**PROBLEM REQUIREMENTS**:
In the passage about television and binge watching, what single question did the 8-year-old ask during the science project?

**TEXT SEGMENT**:
-------
Unfortunately, with the ability to stream any show and binge watch programming through Netflix, Hulu, and Amazon Prime, bad programming hasn’t gotten any better. In fact, it is not only getting worse it is becoming alarmingly more accessible.
I’m not saying all TV is bad. I’m a child of Sesame Street, Electric Company, and Mr. Rogers. However, that was a very specific kind of programming designed to educate, and nurture young creative minds. Sadly, those ideals have not stood the test of time. Not because they aren’t right, but because the ability to stream and binge watch these shows have made it far easier to mindlessly consume these programs instead of actively engage in what they are watching.
It used to be that you would watch a television program much like you would read a book. Absorbing the characters, the setting, the plot, all of the subtle nuances surrounding the story being played out even if it was about a bunch of puppets who were learning how to read. You would savor your daily dose knowing that tomorrow the cast of characters would be back to give you the next part of their life. A life that you not only watched, but somehow shared in.
Now we just consume as much of it as we can as we race to the end to see what happened. It is only at the very end of the story that we realize that we missed 99% of what we were watching, but we don’t feel the need to go back.
I say this, because I see this affecting my children and I realize that I became that person that I absolutely Hated. The person who sits their child in front of the television instead of teaching them how to engage in the world around them. The person who has not taught his children to question the world around him or her, and to search for the answers.
Instead I have relied on the electronic baby sitter to do my work for me.
This has never been more apparent than when I tried to do a science project with my son. It was evident to me that he did not fully grasp the idea of what we were trying to do. He saw an end goal – to make a robot that draws. I saw something more, to see how a machine works, to see how a circuit is built, to test how changing a variable can affect an entire experiment. Even at an 8 year old level there should be the question of “Why” pervade the room as we attach markers and wires to a 16oz. red cup. Instead, his only question was “can we turn it on yet?”
-------
**EXERCISE DATA**:
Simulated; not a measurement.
{"formula": "Y4Pt3Zn", "space_group": "Pmm2", "property": "orbital make-up of the electronic states", "method": {"name": "r²SCAN, with Löwdin's projections of the states", "program": "our DFT code", "known_error": "In our tests on 61 crystals, our DFT code and VASP agreed within 0.05 eV on a centre and 1 point on a share nine times in ten, but another choice of orbitals often changes a share by 10 to 60% of itself, and typically moves a centre by 0.1 eV, or by 0.3 for an early metal's d and 0.7 for a metal's p."}, "notes": ["Our DFT code projects the states on free atoms' orbitals, made orthogonal by Löwdin's method, and our own script averages over energy, so counts and shares are approximate.", "A shell's centre is the mean energy of the middle 80% of its filled states, over all its element's atoms, and its marks are the means around their 10% and 90% points. Its count includes its share of the bonds, so a formally empty shell has one too.", "In our tests against measurement (in arXiv:1505.05245 and arXiv:2007.11150), r²SCAN put the d states of Zn and Cd 1.6 to 3.2 eV too high.", "Energies are from the Fermi level, and states are counted down to −12 eV, or −17 for Y 4d and Zn 3d. A shell may have gaps between its marks, so its centre is a mean and needn't be a level. Weight in a distant band can pull a mark far out, and the centre too.", "Densities of states are of both spins, and are converged to about 5%, except beside narrow peaks and in dips. Those at the Fermi level are averaged over about 0.1 eV, so beside a steep edge they take in its tail.", "The rest of the states lies in shells that aren't named, such as most elements' outer s, or in no orbital, as between the atoms. Most metals' empty p shells aren't projected on, so their neighbours' counts and shares take in part of that weight.", "The d shell of Y is wide enough to take in part of the neighbours' states, so its weight in the filled states and at the Fermi level can be too high.", "These states are calculated without spin–orbit coupling, which would split Pt 5d."], "structure": {"cell": {"a": 3.796, "b": 4.451, "c": 10.613}, "sites": [["Y", "1a", 0, 0, 0], ["Y", "1b", 0, 0.5, 0.2865], ["Y", "1c", 0.5, 0, 0.5027], ["Y", "1d", 0.5, 0.5, 0.7721], ["Pt", "1a", 0, 0, 0.7283], ["Pt", "1b", 0, 0.5, 0.5532], ["Pt", "1c", 0.5, 0, 0.2147], ["Zn", "1d", 0.5, 0.5, 0.0662]], "relaxed_in": "r²SCAN", "starting_structure": "a calculated one from the Alexandria database"}, "values": {"filled_shells": {"Y 4d": {"electrons_per_atom": 2.1, "centre_eV": -2.42, "lower_mark_eV": -4.9, "upper_mark_eV": -0.3}, "Pt 5d": {"electrons_per_atom": 9.0, "centre_eV": -3.48, "lower_mark_eV": -4.6, "upper_mark_eV": -2.4}, "Zn 3d": {"electrons_per_atom": 9.9, "centre_eV": -7.44, "lower_mark_eV": -7.5, "upper_mark_eV": -7.4}}, "states_at_the_fermi_level_per_eV_per_atom": 0.57, "mean_states_per_eV_per_atom_in_ranges_from_the_fermi_level": {"−1.5 to 0 eV": 0.47, "−0.3 to 0 eV": 0.62, "0 to 0.3 eV": 0.64, "0 to 1.5 eV": 0.71}, "shares_at_the_fermi_level_percent": {"Y 4d": 65, "Pt 5d": 7, "the rest": 27}, "states_at_the_fermi_level_per_eV_per_atom_of_its_element": {"Y 4d": 0.74, "Pt 5d": 0.1, "Zn 3d": 0.008}}, "ground_state": {"method": "r²SCAN", "program": "our DFT code", "energy_above_hull_meV_per_atom": 0, "magnetic_order": "none"}, "notes_on_the_results": {"notes": ["Within 1.5 eV of the Fermi level the density of states, per eV and atom and averaged over about 0.1 eV, is highest (0.88) at +0.65 eV. Within 1.5 eV of the Fermi level it is lowest (0.17) at the lower end of that range."]}, "run_times": {"this_property": ["Our DFT code, r²SCAN single point with density of states (8 atoms, 288 k-points, 1,785-point k-mesh for the density of states): 38 s on 16 vCPUs (AMD EPYC)."]}}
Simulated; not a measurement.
{"formula": "NbW2Mo", "space_group": "Fm-3m", "property": "Bader charges", "method": {"name": "r²SCAN, with Bader's analysis of the density", "program": "our DFT code", "known_error": "In our tests on over 100 crystals, our DFT code's and VASP's mean charges of an element differed by 0.01 e in the median, and by about 0.3 e at most, in perchlorates, where our DFT code's match a calculation with all the electrons."}, "notes": ["A Bader charge is not an oxidation state: in a salt it's usually smaller, and in an alloy it also counts how the atoms share the space.", "Our own script averages the atoms' charges, and gives any maximum of the density on a bond between two like atoms of a non-metal or metalloid to those atoms.", "Electrons between the atoms, as in an electride, count as an atom's unless the density has a maximum there.", "The values leave out spin–orbit coupling."], "caution": "The crystal's structure or ground state is in some doubt; see the notes after the results.", "values": {"mean_charges_e": {"Nb": 0.72, "W": -0.37, "Mo": 0.02}, "mean_basin_volumes_Å3": {"Nb": 13.8, "W": 17.8, "Mo": 15.6}}, "structure": {"cell": {"a": 6.383}, "sites": [["Nb", "4a", 0, 0, 0], ["W", "8c", 0.25, 0.25, 0.25], ["Mo", "4b", 0.5, 0.5, 0.5]], "relaxed_in": "r²SCAN", "starting_structure": "a calculated one from the Alexandria database"}, "ground_state": {"method": "r²SCAN", "program": "our DFT code", "energy_above_hull_meV_per_atom": 40, "magnetic_order": "none"}, "notes_on_the_results": {"notes": ["The remaining notes are on the crystal's structure and ground state.", "Another structure of this formula, one from OQMD in space group F-43m, lies 38 meV per atom below the crystal."]}, "run_times": {"this_property": ["Our DFT code, r²SCAN single point with Bader charges (4 atoms, 15×15×15 k-mesh): 15 s on 4 vCPUs (Intel Xeon)."]}}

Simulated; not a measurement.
{"formula": "Ta3Cr8In", "space_group": "P3m1", "property": "band gap", "method": {"name": "HSE06, without phonons or spin–orbit coupling", "program": "dft", "known_error": "In our tests HSE06 closed several narrow gaps, of up to 0.3 eV, and an optical one of 0.75 eV. A zero can also be false where the real crystal has a lower symmetry."}, "notes": ["The remaining notes are on the crystal's structure and ground state.", "r²SCAN puts the magnetic metals Cr, Fe and Co too low in energy beside many of their compounds, so one that has been made can seem unstable, most of all where that element is among its competing phases."], "structure": {"cell": {"a": 4.874, "c": 8.023}, "sites": [["Ta", "1a", 0, 0, 0], ["Ta", "1a", 0, 0, 0.3756], ["Ta", "1b", "1/3", "2/3", 0.4955], ["Cr", "1c", "2/3", "1/3", 0.4378], ["Cr", "1c", "2/3", "1/3", 0.9391], ["Cr", "3d", 0.4969, 0.5031, 0.1893], ["Cr", "3d", 0.8358, 0.1642, 0.6842], ["In", "1b", "1/3", "2/3", 0.8728]], "relaxed_in": "r²SCAN", "starting_structure": "a guess, made by putting other elements into a known structure and scaling its cell"}, "values": {"band_gap_eV": 0.0, "band_gap_with_spin_orbit_eV": null}, "ground_state": {"method": "r²SCAN", "program": "dft", "energy_above_hull_meV_per_atom": 163, "band_gap_eV": 0.0, "band_gap_with_spin_orbit_eV": 0.0, "magnetic_order": "none"}, "notes_on_the_results": {"notes": ["HSE06 with spin–orbit coupling wasn't run, since so plain a metal would have no gap with it either."]}, "run_times": {"this_property": ["HSE06 single point with band energies (12 atoms, 144 k-points, bands at 2 k-points): 78 s on 16 vCPUs (AMD EPYC)."]}}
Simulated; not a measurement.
{"formula": "CsB3O5", "space_group": "P2_12_12_1", "property": "spin–orbit splittings at the band edges", "method": {"name": "r²SCAN with spin–orbit coupling", "program": "dft", "known_error": "In our tests on 11 semiconductors with no atom heavier than tellurium, r²SCAN's split-off energies were typically 5% under the measured ones (in Carrier and Wei, arXiv:cond-mat/0403409), while its gaps are usually too narrow, and its spin splittings have had only one test against measurement (Sakano et al., arXiv:1205.3005)."}, "notes": ["The bands, and so the gap, were made self-consistent with spin–orbit coupling, with no atom moved.", "Coordinates of k are in the reciprocal axes of the conventional cell.", "The remaining notes are on the crystal's structure and ground state.", "The gap in r²SCAN is typically 20 to 30% too narrow, by our tests."], "values": {"r²SCAN_gap_without_the_coupling_eV": 6.13, "r²SCAN_gap_with_the_coupling_eV": 6.13, "valence_top_at": "near k = (0, 0.25, 0)", "conduction_bottom_at": "Γ", "valence_spin_splitting_meV": 8, "conduction_spin_splitting_meV": 0, "conduction_spin_splitting_coefficient_α_eV_Å": "under 0.05"}, "measured": ["Measured: optical gap 7.42 eV (absorption edge)."], "structure": {"cell": {"a": 6.047, "b": 8.48, "c": 9.599}, "sites": [["Cs", "4a", 0.0072, 0.2359, 0.1326], ["B", "4a", 0.0306, 0.9255, 0.8038], ["B", "4a", 0.071, 0.1472, 0.6445], ["B", "4a", 0.2364, 0.6275, 0.033], ["O", "4a", 0.0447, 0.7697, 0.7745], ["O", "4a", 0.0891, 0.5619, 0.944], ["O", "4a", 0.1277, 0.4804, 0.6026], ["O", "4a", 0.1682, 0.03, 0.7387], ["O", "4a", 0.2502, 0.2159, 0.5608]], "relaxed_in": "r²SCAN", "starting_structure": "a measured one from the Crystallography Open Database"}, "ground_state": {"method": "r²SCAN", "program": "dft", "energy_above_hull_meV_per_atom": 0, "magnetic_order": "none"}, "notes_on_the_results": {"notes": ["Without the coupling, neither edge is a threefold level that lies clear of the other bands, so no split-off energy is given.", "Spins at the valence edge: the band's two branches lie 8.3 meV apart. The edge lies 0.185 Å⁻¹ from Γ, where time reversal makes them meet, and 23 meV higher than the band there. That is more than the splitting, so the edge has been moved by something else, and no linear coefficient describes it.", "Spins at the conduction edge: the band's two branches lie within 1 meV of each other. Near Γ they have no splitting that is linear in k, or one with a coefficient under 0.05 eV Å."]}, "run_times": {"this_property": ["r²SCAN+SOC single point with band energies (36 atoms, 24 k-points, with a search for the band edges over many further k-points): 3.4 min on 16 vCPUs (AMD EPYC)."]}}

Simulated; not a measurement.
{"formula": "Ir4Zn2InSn", "space_group": "P4/mmm", "property": "Bader charges", "method": {"name": "r²SCAN, with Bader's analysis of the density", "program": "our DFT code", "known_error": "In our tests on over 100 crystals, our DFT code's and VASP's mean charges of an element differed by 0.01 e in the median, and by about 0.3 e at most, in perchlorates, where our DFT code's match a calculation with all the electrons."}, "notes": ["A Bader charge is not an oxidation state: in a salt it's usually smaller, and in an alloy it also counts how the atoms share the space.", "Our own script averages the atoms' charges, and gives any maximum of the density on a bond between two like atoms of a non-metal or metalloid to those atoms.", "Electrons between the atoms, as in an electride, count as an atom's unless the density has a maximum there.", "The values leave out spin–orbit coupling."], "structure": {"cell": {"a": 4.411, "c": 6.248}, "sites": [["Ir", "4i", 0, 0.5, 0.2463], ["Zn", "1a", 0, 0, 0], ["Zn", "1d", 0.5, 0.5, 0.5], ["In", "1b", 0, 0, 0.5], ["Sn", "1c", 0.5, 0.5, 0]], "relaxed_in": "r²SCAN", "starting_structure": "a calculated one from the Open Quantum Materials Database"}, "values": {"mean_charges_e": {"Ir": -0.84, "Zn": 0.65, "In": 0.95, "Sn": 1.1}, "mean_basin_volumes_Å3": {"Ir": 18.8, "Zn": 10.2, "In": 12.8, "Sn": 13.1}}, "ground_state": {"method": "r²SCAN", "program": "our DFT code", "energy_above_hull_meV_per_atom": 46, "magnetic_order": "none"}, "run_times": {"this_property": ["Our DFT code, r²SCAN single point with Bader charges (8 atoms, 720 k-points): 31 s on 4 vCPUs (AMD EPYC)."]}}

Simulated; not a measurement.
{"formula": "MgMoO4", "space_group": "I4_1/amd", "property": "large polarons", "method": {"name": "r²SCAN, by Fröhlich's model and Feynman's solution of it, from the band masses, the Born charges and the vibrations at Γ", "program": "dft", "known_error": "In our tests on six simple semiconductors and halides, the electrons' coupling lay within 20% of the value that follows from measurements in five (listed by Devreese, arXiv:cond-mat/0004497) and was half of it in CuCl (whose measured phonon we took from memory), and holes, edges of d or f bands and compounds of Pb, Bi or Po weren't tested."}, "notes": ["The remaining notes are on the crystal's structure and ground state.", "In a wide-gap oxide of Ti, V, Nb, Ta, Mo or W, the gap in r²SCAN is typically 0 to 15% below the measured edge of absorption, by our tests."], "caution": "Some of these results are doubtful; see the notes after them.", "structure": {"origin_choice": 2, "cell": {"a": 6.725, "c": 6.638}, "sites": [["Mg", "4a", 0, 0.75, 0.125], ["Mo", "4b", 0, 0.25, 0.375], ["O", "16h", 0, 0.0402, 0.2152]], "relaxed_in": "r²SCAN", "starting_structure": "a guess, made by putting other elements into a known structure and scaling its cell"}, "values": {"electron_frohlich_coupling": null, "electron_polaron_binding_meV": null, "electron_polaron_mass_m_e": null, "hole_frohlich_coupling": null, "hole_polaron_binding_meV": null, "hole_polaron_mass_m_e": null, "mean_longitudinal_polar_phonon_meV": null}, "ground_state": {"method": "r²SCAN", "program": "dft", "energy_above_hull_meV_per_atom": 88, "magnetic_order": "none"}, "notes_on_the_results": {"notes": ["A vibration at Γ is imaginary, at 46i cm⁻¹, so the crystal would distort. That vibration's kinetic energy is 65% Mg and 35% O. The model can't be solved with that vibration. ε∞, which doesn't depend on the vibrations, is 3.38.", "The remaining notes are on the crystal's structure and ground state.", "The crystal lies 88 meV per atom above another structure of this formula, a measured one (COD 2300504) in space group C2/m."]}, "run_times": {"this_property": ["r²SCAN DFPT Γ-point phonons, permittivity and Born charges with their ground state (12 atoms, 4×4×4 k-mesh, further k-points of its own for the field's response): 33 s on 16 vCPUs (Intel Xeon).", "r²SCAN single point with band energies, 2 runs (12 atoms, 4×4×4 k-mesh): 5 s (bands at 5 k-points) and 11 s (bands at 49 k-points) on 4 vCPUs (Intel Xeon).", "Together these used 9.9 vCPU-minutes."]}}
-------
**RESPONSE**:
"can we turn it on yet?"